Sherif Ekmaghrabi (VP, Equity Research Analyst)

That's really great color. Thanks. Second question, there's a Conagra contract announced at the beginning of the month. It's not the biggest, but it's interesting because of its duration. Can you remind us how long energy servers typically last? And to the extent that you can, maybe some specifics about why they were willing to commit to 15 years?

KR Sridhar (Founder, Chairman and CEO)

Very good question. We have a lot of contracts, the ranges being anywhere from 5 years to 20 years. A lot of our South Korea contracts are 20 years. Many of our PPAs that we do are 15 or 20 years. What happens in that cycle, though, is most of our equipment have operating lifetime as certified by independent engineers to be much longer than that, but the fuel cell itself gets replaced. That is the hot box or the field replacement units that we talk about. We recycle all those parts and put them back on. Today, an average life of those units hovers somewhere in the five-year range.

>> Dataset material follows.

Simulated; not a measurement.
{"formula": "Li3AlMo2O6(AsO4)2", "space_group": "P-1", "property": "electronic permittivity and Born charges", "method": {"name": "HSE06 perturbation theory, with the ions held, on the structure from r²SCAN", "program": "dft", "known_error": "In our tests of HSE06 on 19 crystals without moments, the electronic permittivity was typically 2% from the measured one, and at worst 35% too low."}, "notes": ["The indices and the reflectance, at normal incidence, hold well below the gap and above the vibrations, and the polarisability is by Clausius and Mossotti's relation. A single permittivity is a mean over directions, and the single index and the reflectance follow from the mean electronic permittivity. The principal indices are listed lowest first, and the birefringence is their spread.", "Tensors have x along a and y in the plane of a and b, and a Born tensor is that of the atom at its site's listed position, with a row for each direction of the field. An element's sites are numbered in the structure's order.", "The structure's stability wasn't tested in HSE06.", "The remaining notes are on the crystal's structure and ground state.", "In a wide-gap oxide of Ti, V, Nb, Ta, Mo or W, the gap in r²SCAN is typically 0 to 15% below the measured edge of absorption, by our tests."], "values": {"electronic_permittivity": 3.45, "refractive_index": 1.86, "principal_refractive_indices": [1.745, 1.857, 1.964], "birefringence": 0.219, "reflectance_below_the_gap": 0.09, "electronic_polarisability_Å3_per_formula_unit": 26.3, "electronic_permittivity_tensor": [[3.14, -0.21, -0.08], [-0.21, 3.49, 0.18], [-0.08, 0.18, 3.72]], "born_charges_e": [{"site": "Li1", "mean": 1.43, "tensor": [[1.6, -0.09, 0.1], [-0.02, 1.61, -0.26], [0.14, 0, 1.06]]}, {"site": "Li2", "mean": 1.21, "tensor": [[1.43, 0, -0.11], [0.04, 1.19, 0.26], [-0.16, 0.11, 1.01]]}, {"site": "Al", "mean": 3.82, "tensor": [[3.71, 0.21, -0.82], [0.06, 2.86, -0.2], [0.48, -0.24, 4.91]]}, {"site": "Mo", "mean": 5.21, "tensor": [[3.95, -0.91, -0.35], [-0.8, 5.35, 0.61], [-0.08, 1.03, 6.32]]}, {"site": "As", "mean": 3.72, "tensor": [[3.14, -0.18, 0.47], [-0.37, 4.24, 0.78], [-0.23, 0.19, 3.78]]}, {"site": "O1", "mean": -1.9, "tensor": [[-2.13, -0.23, -0.5], [-0.24, -1.47, -0.41], [-0.56, -0.19, -2.09]]}, {"site": "O2", "mean": -1.77, "tensor": [[-1.74, 0.42, -0.48], [0.56, -2.08, 0.5], [-0.39, 0.62, -1.49]]}, {"site": "O3", "mean": -2.01, "tensor": [[-1.3, -0.15, -0.12], [-0.22, -3.1, -1.11], [-0.12, -1.07, -1.62]]}, {"site": "O4", "mean": -1.47, "tensor": [[-1.89, 0.96, -0.3], [1.05, -1.67, 0.34], [-0.27, 0.24, -0.86]]}, {"site": "O5", "mean": -1.93, "tensor": [[-1.02, 0.15, 0.57], [0.03, -2.03, -1.04], [0.49, -1.35, -2.76]]}, {"site": "O6", "mean": -1.75, "tensor": [[-1.9, 0.05, 0.5], [0.06, -1.61, -0.29], [0.4, -0.2, -1.75]]}, {"site": "O7", "mean": -1.93, "tensor": [[-1.2, -0.17, 0.67], [-0.12, -1.05, 0.58], [0.61, 0.73, -3.54]]}]}, "structure": {"cell": {"a": 5.182, "b": 5.42, "c": 9.443, "alpha": 96.63, "beta": 101.77, "gamma": 106.2}, "sites": [["Li", "1a", 0, 0, 0], ["Li", "2i", 0.1856, 0.8851, 0.319], ["Al", "1h", 0.5, 0.5, 0.5], ["Mo", "2i", 0.4973, 0.3372, 0.8536], ["As", "2i", 0.1531, 0.7269, 0.677], ["O", "2i", 0.128, 0.3043, 0.4579], ["O", "2i", 0.133, 0.4779, 0.7684], ["O", "2i", 0.1596, 0.0033, 0.7911], ["O", "2i", 0.2788, 0.8337, 0.0927], ["O", "2i", 0.3241, 0.337, 0.038], ["O", "2i", 0.4349, 0.7922, 0.6068], ["O", "2i", 0.4449, 0.638, 0.3245]], "relaxed_in": "r²SCAN", "starting_structure": "a measured one from the Crystallography Open Database"}, "ground_state": {"method": "r²SCAN", "program": "dft", "energy_above_hull_meV_per_atom": 2, "magnetic_order": "none"}, "run_times": {"this_property": ["HSE06 single point (22 atoms, 18 k-points): 14 s on 16 vCPUs (AMD EPYC).", "HSE06 DFPT permittivity and Born charges with their ground state (22 atoms, 18 k-points, further k-points of its own for the field's response): 83 s on 16 vCPUs (AMD EPYC).", "Together these used 26 vCPU-minutes."]}}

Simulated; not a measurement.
{"formula": "C14H24N6Rb2", "space_group": "P-1", "property": "electric field gradients and quadrupole couplings", "method": {"name": "r²SCAN+rVV10", "program": "dft", "known_error": "In our tests on 74 crystals, 83 quadrupole couplings of various elements lay typically 10% from the measured ones, and within 25% four times in five, though small ones can be far off."}, "notes": ["The gradients are for atoms at rest. Vzz is the tensor's principal value of largest size. A coupling is the size of eQVzz/h, for the isotope's tabulated quadrupole moment Q (Stone, IAEA, INDC(NDS)-0833, 2021). A site's number counts its element's sites in the structure's order.", "Our tests had no ²H, and no ¹⁴N in a molecule. Where water or a CH₃, NH₃ or NH₄ group turns, a measured coupling is an average, and can be far smaller."], "caution": "The crystal's structure or ground state is in some doubt; see the notes after the results.", "values": {"sites": {"Rb": {"Vzz_1e21_V_per_m2": 4.03, "asymmetry": 0.54, "isotope": "87Rb", "quadrupole_coupling_size_MHz": 13.0, "highest_NQR_line_MHz": 6.81}, "C1": {"Vzz_1e21_V_per_m2": 2.96, "asymmetry": 0.44}, "C2": {"Vzz_1e21_V_per_m2": 2.29, "asymmetry": 0.18}, "C3": {"Vzz_1e21_V_per_m2": 0.34, "asymmetry": 0.39}, "C4": {"Vzz_1e21_V_per_m2": 2.16, "asymmetry": 0.21}, "C5": {"Vzz_1e21_V_per_m2": 1.73, "asymmetry": 0.66}, "C6": {"Vzz_1e21_V_per_m2": 1.45, "asymmetry": 0.59}, "C7": {"Vzz_1e21_V_per_m2": 2.93, "asymmetry": 0.29}, "N1": {"Vzz_1e21_V_per_m2": -9.12, "asymmetry": 0.22, "Vzz_axis": "along c", "isotope": "14N", "quadrupole_coupling_size_MHz": 4.51, "highest_NQR_line_MHz": 3.63}, "N2": {"Vzz_1e21_V_per_m2": -6.42, "asymmetry": 0.69, "Vzz_axis": "at 55° to its shortest bond (to C)", "isotope": "14N", "quadrupole_coupling_size_MHz": 3.17, "highest_NQR_line_MHz": 2.93}, "N3": {"Vzz_1e21_V_per_m2": -8.97, "asymmetry": 0.25, "Vzz_axis": "at 67° to the line to its nearest atom, an H", "isotope": "14N", "quadrupole_coupling_size_MHz": 4.43, "highest_NQR_line_MHz": 3.6}, "H1": {"Vzz_1e21_V_per_m2": 2.72, "asymmetry": 0.08, "isotope": "2H", "quadrupole_coupling_size_MHz": 0.188, "highest_NQR_line_MHz": 0.145}, "H2": {"Vzz_1e21_V_per_m2": 3.62, "asymmetry": 0.13, "isotope": "2H", "quadrupole_coupling_size_MHz": 0.25, "highest_NQR_line_MHz": 0.196}, "H3": {"Vzz_1e21_V_per_m2": 3.43, "asymmetry": 0.13, "isotope": "2H", "quadrupole_coupling_size_MHz": 0.237, "highest_NQR_line_MHz": 0.186}, "H4": {"Vzz_1e21_V_per_m2": 3.07, "asymmetry": 0.13, "isotope": "2H", "quadrupole_coupling_size_MHz": 0.212, "highest_NQR_line_MHz": 0.166}, "H5": {"Vzz_1e21_V_per_m2": 2.66, "asymmetry": 0.05, "isotope": "2H", "quadrupole_coupling_size_MHz": 0.184, "highest_NQR_line_MHz": 0.14}, "H6": {"Vzz_1e21_V_per_m2": 2.71, "asymmetry": 0.06, "isotope": "2H", "quadrupole_coupling_size_MHz": 0.187, "highest_NQR_line_MHz": 0.143}, "H7": {"Vzz_1e21_V_per_m2": 3.0, "asymmetry": 0.06, "isotope": "2H", "quadrupole_coupling_size_MHz": 0.207, "highest_NQR_line_MHz": 0.158}, "H8": {"Vzz_1e21_V_per_m2": 2.63, "asymmetry": 0.06, "isotope": "2H", "quadrupole_coupling_size_MHz": 0.182, "highest_NQR_line_MHz": 0.139}, "H9": {"Vzz_1e21_V_per_m2": 3.53, "asymmetry": 0.12, "isotope": "2H", "quadrupole_coupling_size_MHz": 0.244, "highest_NQR_line_MHz": 0.19}, "H10": {"Vzz_1e21_V_per_m2": 2.65, "asymmetry": 0.06, "isotope": "2H", "quadrupole_coupling_size_MHz": 0.183, "highest_NQR_line_MHz": 0.14}, "H11": {"Vzz_1e21_V_per_m2": 2.89, "asymmetry": 0.07, "isotope": "2H", "quadrupole_coupling_size_MHz": 0.2, "highest_NQR_line_MHz": 0.153}, "H12": {"Vzz_1e21_V_per_m2": 3.37, "asymmetry": 0.14, "isotope": "2H", "quadrupole_coupling_size_MHz": 0.233, "highest_NQR_line_MHz": 0.183}}}, "structure": {"cell": {"a": 6.09, "b": 7.524, "c": 9.383, "alpha": 97.3, "beta": 98.8, "gamma": 104.29}, "sites": [["Rb", "2i", 0.0435, 0.2368, 0.0239], ["C", "2i", 0.1657, 0.5042, 0.7341], ["C", "2i", 0.1897, 0.9862, 0.3473], ["C", "2i", 0.2515, 0.4164, 0.6242], ["C", "2i", 0.3951, 0.1124, 0.3034], ["C", "2i", 0.4406, 0.5975, 0.1852], ["C", "2i", 0.4556, 0.4863, 0.9253], ["C", "2i", 0.4624, 0.3705, 0.6694], ["N", "2i", 0.0323, -0.002, 0.7298], ["N", "2i", 0.2546, 0.544, 0.8768], ["N", "2i", 0.4112, 0.0558, 0.1503], ["H", "2i", 0.0077, 0.5463, 0.7024], ["H", "2i", 0.0639, 0.8803, 0.6813], ["H", "2i", 0.1603, 0.105, 0.7129], ["H", "2i", 0.1693, 0.3962, 0.5105], ["H", "2i", 0.2082, 0.018, 0.4668], ["H", "2i", 0.1926, 0.8409, 0.3212], ["H", "2i", 0.2786, 0.6296, 0.1509], ["H", "2i", 0.3813, 0.2559, 0.3169], ["H", "2i", 0.4709, 0.9404, 0.1432], ["H", "2i", 0.4485, 0.8848, 0.6191], ["H", "2i", 0.4516, 0.6858, 0.4115], ["H", "2i", 0.4661, 0.8418, 0.8771]], "relaxed_in": "r²SCAN+rVV10", "starting_structure": "a measured one from the Crystallography Open Database"}, "ground_state": {"method": "r²SCAN+rVV10", "program": "dft", "energy_above_hull_meV_per_atom": 134, "magnetic_order": "none"}, "notes_on_the_results": {"notes": ["By Löwdin's projections, N1's p orbital along the axis of Vzz holds 1.76 electrons, and the two across it 1.25 each on average; N2's p orbital along the axis of Vzz holds 1.58 electrons, and the two across it 1.24 each on average; N3's p orbital along the axis of Vzz holds 1.76 electrons, and the two across it 1.25 each on average. These counts move charge from anions to cations, so they compare only between sites with like neighbours, and to about 0.03 electron. In our tests such counts followed large changes of a gradient, but not always those of about 10%.", "The remaining notes are on the crystal's structure and ground state.", "Its volume ends 5% smaller than in the measured structure from which it began. The calculation leaves out thermal and zero-point expansion.", "At its size, the gap in r²SCAN+rVV10 is typically 20 to 40% too narrow, by our tests, and can be under half the real one."]}, "run_times": {"this_property": ["r²SCAN+rVV10 single point with electric field gradients (46 atoms, 112 k-points): 18 s on 16 vCPUs (AMD EPYC).", "r²SCAN+rVV10 single point (46 atoms, 112 k-points): 28 s on 16 vCPUs (AMD EPYC).", "Together these used 12 vCPU-minutes."]}}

In the Conagra contract, what will happen is their service pricing will allow us to keep replacing these units, assuming that the five-year is the number we're talking about in a 15-year contract, two times through the life of that contract to be able to fulfill the entire contract while the rest of the system will continue to operate. The good news about this, right? Five years from now, when they get the next hot box, it will be the latest and greatest technology of that time, which will even be better than what we put out today.

Operator (participant)

Your next question comes from the line of Noel Parks with Tuohy Brothers. Noel, please go ahead.

Noel Parks (Managing Director and Equity Research Analyst)

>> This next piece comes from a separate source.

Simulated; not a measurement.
{"formula": "CsLaCdS3", "space_group": "Cmcm", "property": "relaxed structure and formation energy", "method": {"name": "r²SCAN+rVV10", "program": "dft"}, "notes": ["The hull is built from a list of measured and predicted phases of these elements, in the same method. Most of those were relaxed by a learned potential and then loosely by DFT, which in a few left the potential's cell as it was.", "A label such as S1 counts that element's sites, in the structure's order.", "Our list of phases has no other structure of this formula, so none was compared.", "The gap in r²SCAN+rVV10 is typically 20 to 30% too narrow, by our tests."], "values": {"formation_energy_eV_per_atom": -1.723, "energy_above_hull_meV_per_atom": 6, "cohesive_energy_eV_per_atom": 4.32, "band_gap_eV": 3.07, "gap_is_direct": true, "least_direct_gap_eV": 3.07, "density_g_per_cm3": 4.36, "volume_Å3_per_atom": 30.5, "magnetic_order": "none", "dimensions_of_bonding": 3, "is_polar": false, "nearest_neighbours_Å": {"Cd–S": 2.49, "La–S": 2.9, "Cs–S": 3.52}, "neighbours": {"Cs": "8 S (2 at 3.52, 4 at 3.72 and 2 at 3.87 Å)", "La": "6 S (4 at 2.90 and 2 at 2.93 Å) and 4 Cd at 3.59 Å [LaS₆ octahedron, angles 84 to 96°]", "Cd": "4 S (2 at 2.49 and 2 at 2.61 Å) and 4 La at 3.59 Å [CdS₄ tetrahedron, angles 106 to 122°]", "S1": "2 Cd at 2.61 Å (111° apart), 2 La at 2.93 Å and 2 Cs at 3.52 Å", "S2": "1 Cd at 2.49 Å, 2 La at 2.90 Å and 3 Cs (2 at 3.72 and 1 at 3.87 Å)"}, "shortest_distances_of_other_pairs_Å": {"Cs–Cd": 3.96}, "lowest_mixture_of_other_formulas": [{"formula": "Cs2Cd3S4", "space_group": "Ibam", "share_of_atoms": 0.5, "formation_energy_eV_per_atom": -1.071, "structure_is_by_analogy": true}, {"formula": "La2S3", "space_group": "Pnma", "share_of_atoms": 0.278, "formation_energy_eV_per_atom": -2.538, "structure_is_from": "the Materials Project"}, {"formula": "CsLaS2", "space_group": "R-3m", "share_of_atoms": 0.222, "formation_energy_eV_per_atom": -2.194, "structure_is_from": "the Materials Project"}], "energy_above_that_mixture_meV_per_atom": 6}, "structure": {"cell": {"a": 4.307, "b": 15.179, "c": 11.197}, "sites": [["Cs", "4c", 0, 0.2604, 0.25], ["La", "4a", 0, 0, 0], ["Cd", "4c", 0, 0.5414, 0.25], ["S", "4c", 0, 0.944, 0.25], ["S", "8f", 0, 0.3786, 0.5558]], "relaxed_in": "r²SCAN+rVV10", "before_relaxation": {"source": "a calculated one from the Open Quantum Materials Database", "space_group": "Pnma", "cell": {"a": 11.257, "b": 4.344, "c": 15.222}, "sites": [["Cs", "4c", 0.2298, 0.25, 0.0089], ["La", "4c", 0.4883, 0.25, 0.7584], ["Cd", "4c", 0.2629, 0.25, 0.2881], ["S", "4c", 0.0737, 0.25, 0.3753], ["S", "4c", 0.2408, 0.25, 0.6917], ["S", "4c", 0.4612, 0.25, 0.3632]]}}, "notes_on_the_results": {"notes": ["DFT reaches this structure both by itself and after a learned potential has taken the relaxation's first steps. No distortion of lower symmetry was looked for, except any that an order of spins or orbitals brings, so the crystal may be unstable against one.", "The crystal's relaxation began in space group Pnma with 24 atoms in the primitive cell, and ended within 0.03 Å of the higher symmetry of space group Cmcm.", "Through its 6 S, La shares edges with 2 La and 4 Cd, and corners with 2 La (La–S–La 146°). Through its 4 S, Cd shares edges with 4 La, and corners with 2 Cd (Cd–S–Cd 111°). That count leaves out Cs.", "The formation energy is relative to bcc Cs, double hcp La, hcp Cd and orthorhombic S₈.", "No moments survive from a start with parallel spins.", "The band gap is direct, at Γ."], "on_the_method": {"known_error": "On compounds with a large volume per atom in our tests, it missed measured formation enthalpies by 0.06 eV per atom and volumes by 1.7% on average. Its competing phases and elements may have used any of our builds. Put on one zero, their energies agreed within 0.13 meV per atom in nine of ten, but about one magnetic run in fifty ended in another state."}}, "run_times": {"relaxation_and_ground_state": ["The learned potential PET-MAD, first guess at the structure, which DFT may not use (24 atoms): 22 s on 4 vCPUs (AMD EPYC).", "r²SCAN+rVV10 single point, 4 runs: from 18 s (12 atoms, 24 k-points, spin-polarised) to 61 s (24 atoms, 12 k-points, spin-polarised) on 4 vCPUs (Intel Xeon), summing to 2.7 min.", "r²SCAN+rVV10 relaxation, 4 runs (24 atoms): from 7 s (12 k-points, 4 steps) to 15 s (12 k-points, 5 steps) on 16 vCPUs, summing to 39 s.", "r²SCAN+rVV10 relaxation (12 atoms, 24 k-points, 2 steps): 20 s on 4 vCPUs (Intel Xeon).", "r²SCAN+rVV10 single point with band energies (12 atoms, 24 k-points, bands at 52 k-points): 8 s on 16 vCPUs (Intel Xeon).", "r²SCAN+rVV10 single point with band energies (12 atoms, 24 k-points, bands at 4 k-points): 15 s on 4 vCPUs (Intel Xeon).", "Together these used 27 vCPU-minutes."]}}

Hi. Good afternoon. I heard you mention earlier that the alternative to a Bloom solution, the easy button alternative, would be combined cycle gas turbines. I was sort of surprised because I do not think of those as sort of playing with the same customers or projects. That would be just on the lead time for the ordering of those turbines. Are those realistically competition for your projects, your time-to-power projects?

KR Sridhar (Founder, Chairman and CEO)

No. Very good question. Thank you for asking me to clarify that. When I said combustion turbines, I should have been very clear. I was talking about the microturbines, the air derivative turbines that are in the 50-megawatt class, 30-megawatt class, not a combined cycle gas turbine. There are many, many reasons why CCGT will not be a good choice for situations like this if they are not connected to the grid for them to load follow. If they're not connected to the grid, remember, they have to be maintained. They have to be shut down. You cannot have a monolithic failure of one unit. If you build two of those to back it up, all those become super expensive.

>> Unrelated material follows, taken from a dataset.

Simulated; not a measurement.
{"formula": "SrSnO3", "space_group": "Pnma", "property": "point defect", "of": {"defect": "La on Sr's site"}, "method": {"name": "HSE06 supercell at one k-point, with the atoms held where r²SCAN left them after a search in PBEsol, and corrected for its size", "program": "VASP 6.6.1, with our DFT code for the band gap and the permittivities, and pydefect 0.10.1 for the correction", "known_error": "Twenty donors' levels were 0.13 eV from measured ones on average, but the eight deeper than 0.1 eV were 0.3 off and the worst 1.2."}, "notes": ["Charges from +1 to −1 were calculated, in a supercell of 80 atoms whose images lie 11.4 Å apart. There, at one mean-value k-point, away from Γ, VASP relaxed eight defect structures with PBEsol, and then, with r²SCAN, the best at each charge that the defect held. A relaxation stops, often at its first step in the second functional, once it is predicted to gain under 4 meV more in the first or 8 meV in the second, and that gain is counted. One that runs out of steps may have up to 50 meV left. The size correction (after Kumagai and Oba) uses a static permittivity of 14.5 to 17.0 by axis.", "Only the nearest neighbours are listed, so longer bonds may be left out.", "The remaining notes are on the crystal's structure and ground state.", "The gap in r²SCAN is typically 20 to 30% too narrow, by our tests."], "caution": "Some of these results are doubtful; see the notes after them.", "structure": {"cell": {"a": 5.73, "b": 8.087, "c": 5.721}, "sites": [["Sr", "4c", 0.0268, 0.25, 0.4944], ["Sn", "4a", 0, 0, 0], ["O", "4c", 0.4865, 0.25, 0.5673], ["O", "8d", 0.2178, 0.5354, 0.7174]], "relaxed_in": "r²SCAN", "starting_structure": "a measured one from the Crystallography Open Database"}, "values": {"host_band_gap_eV": 3.53, "stable_charges": [1, 0], "further_charges_may_be_stable": true, "transition_levels": [{"charges": "+1/0", "above_valence_band_eV": 3.51, "below_conduction_band_eV": 0.02, "kind": "shallow donor"}]}, "ground_state": {"method": "r²SCAN", "program": "our DFT code", "energy_above_hull_meV_per_atom": 0, "magnetic_order": "none"}, "notes_on_the_results": {"notes": ["VASP then ran HSE06 on two of the defect's structures and on the perfect cell, with the atoms held. Those are the states that were stable in r²SCAN or might become so, and the hybrid hasn't tested any other charge. The valence-band top is the perfect cell's highest level, moved by r²SCAN's step from its k-point to the true top, and the gap of 3.5 eV is HSE06's by our DFT code. These values leave out spin–orbit coupling, which hardly changes the ground state's gap.", "As the Fermi level rises through the gap, the defect's charge goes from +1 to 0. (+1/0) is shallow: no deeper state of its electron was found, and a hydrogen-like model with a calculated band mass of 0.36 free-electron masses binds it by roughly 0.02 eV. No negative state was found to be stable in the gap.", "Counting from the valence-band top, the study from r²SCAN's energies, in the same gap, has (+1/0) shallow, about 0.02 eV from the conduction-band bottom by a hydrogen-like model.", "At a charge of +1, it has 8 O at 2.45 to 2.78 Å, where Sr had 8 O at 2.52 to 2.86 Å.", "In HSE06 some of the charge is in a band at a charge of 0, so that state is left out.", "Where La has a partly filled d or f shell, its levels are less sure, since its structures and spins are r²SCAN's, and a hybrid too can misplace such a shell. At a charge of −1 the extra electrons spread widely from each of the search's usual starting structures that settled in PBEsol, whose conduction band lies too low. So four distorted starting structures were relaxed again at a k-point where that band lies 0.76 eV higher. None gave a settled structure with those electrons localised in the gap. A DX centre isn't ruled out.", "These further numbers aren't settled. A state at a charge of 0 isn't counted, since some of the charge is in a band. If it is counted, then by HSE06's own states, at +1 and 0, (+1/0) lies 0.45 eV inside the conduction band. The energy of so spread an electron depends on the cell. At its one k-point, the perfect crystal's lowest empty level lies 0.72 eV above the conduction-band bottom, and the electron gains up to 0.12 eV by exchange with itself.", "A shallow level's depth isn't the hybrid's own, since the model takes its mass and permittivity from the study in r²SCAN. HSE06 often makes so wide a gap too narrow, by a few tenths of an eV or, in the widest, by over 2 eV, so levels may lie further from one edge or both than is given, and one just inside the true gap may be missed."]}, "run_times": {"this_property": ["Our DFT code, r²SCAN single point (20 atoms, 36 k-points): 25 s on 4 vCPUs (Intel Xeon Platinum 8259CL).", "Our DFT code, HSE06 single point (20 atoms, 32 k-points): 49 s on 16 vCPUs (AMD EPYC).", "Our DFT code, r²SCAN single point with band energies (20 atoms, 64 k-points, bands at 4 k-points): 11 s on 16 vCPUs (AMD EPYC).", "Our DFT code, r²SCAN DFPT Γ-point phonons, permittivity and Born charges with their ground state (20 atoms, 72 k-points, further k-points of its own for the field's response): 73 s on 16 vCPUs (Intel Xeon).", "pydefect, finite-size charge corrections, 11 runs: 2 s each on 4 vCPUs, summing to 22 s.", "Its runs, timed or not, include those on the perfect crystal, and the semilocal search for the defect's structures."]}}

Most of these 200-megawatt solutions you're looking at today, it is tens of microturbines or tens of reciprocating engines that are clustered together is what that solution is. That is the true competition. A combined cycle gas turbine at a gigawatt scale, there are very few projects. Like you correctly identified, it'll take a very long time to put that together. Unless there is a grid connection, backing that up becomes a real issue. That's what I meant. Hopefully, that clarifies for you. In that, both on a cost basis, performance basis, total cost of ownership basis, reliability basis, time-to-power basis, and an environmental impact basis, noise, water use, air pollution, global warming.

Noel Parks (Managing Director and Equity Research Analyst)

Great. Thanks a lot. It totally clarifies it. I was just thinking for data center customers, for on-site expansions versus greenfield new data centers, and I'm thinking of your capacity to deliver 100 megawatts in an acre, is there any difference in sort of the decisiveness or the sales cycle, say, for a cloud vendor who's pursuing one type of project versus another?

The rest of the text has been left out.